**Your assignment**: Only the lines holding the word "least" are wanted; copy each of them from the listing.
= = = = =
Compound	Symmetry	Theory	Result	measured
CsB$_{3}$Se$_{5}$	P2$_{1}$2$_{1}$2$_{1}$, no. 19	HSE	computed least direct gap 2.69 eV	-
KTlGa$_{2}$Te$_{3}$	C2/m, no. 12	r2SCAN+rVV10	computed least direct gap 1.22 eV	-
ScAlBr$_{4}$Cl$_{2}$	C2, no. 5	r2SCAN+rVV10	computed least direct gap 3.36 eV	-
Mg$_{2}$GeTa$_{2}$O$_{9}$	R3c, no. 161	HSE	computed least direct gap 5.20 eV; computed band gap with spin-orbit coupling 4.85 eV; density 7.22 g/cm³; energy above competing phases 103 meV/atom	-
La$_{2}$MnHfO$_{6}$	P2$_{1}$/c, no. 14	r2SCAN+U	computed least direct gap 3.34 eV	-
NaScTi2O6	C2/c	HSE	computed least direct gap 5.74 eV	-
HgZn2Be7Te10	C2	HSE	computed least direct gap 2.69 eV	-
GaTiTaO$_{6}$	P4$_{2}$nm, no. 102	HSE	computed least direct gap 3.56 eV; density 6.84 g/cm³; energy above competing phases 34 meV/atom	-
= = = = =
**Result for this task**:
CsB$_{3}$Se$_{5}$	P2$_{1}$2$_{1}$2$_{1}$, no. 19	HSE	computed least direct gap 2.69 eV	-
KTlGa$_{2}$Te$_{3}$	C2/m, no. 12	r2SCAN+rVV10	computed least direct gap 1.22 eV	-
ScAlBr$_{4}$Cl$_{2}$	C2, no. 5	r2SCAN+rVV10	computed least direct gap 3.36 eV	-
Mg$_{2}$GeTa$_{2}$O$_{9}$	R3c, no. 161	HSE	computed least direct gap 5.20 eV; computed band gap with spin-orbit coupling 4.85 eV; density 7.22 g/cm³; energy above competing phases 103 meV/atom	-
La$_{2}$MnHfO$_{6}$	P2$_{1}$/c, no. 14	r2SCAN+U	computed least direct gap 3.34 eV	-
NaScTi2O6	C2/c	HSE	computed least direct gap 5.74 eV	-
HgZn2Be7Te10	C2	HSE	computed least direct gap 2.69 eV	-
GaTiTaO$_{6}$	P4$_{2}$nm, no. 102	HSE	computed least direct gap 3.56 eV; density 6.84 g/cm³; energy above competing phases 34 meV/atom	-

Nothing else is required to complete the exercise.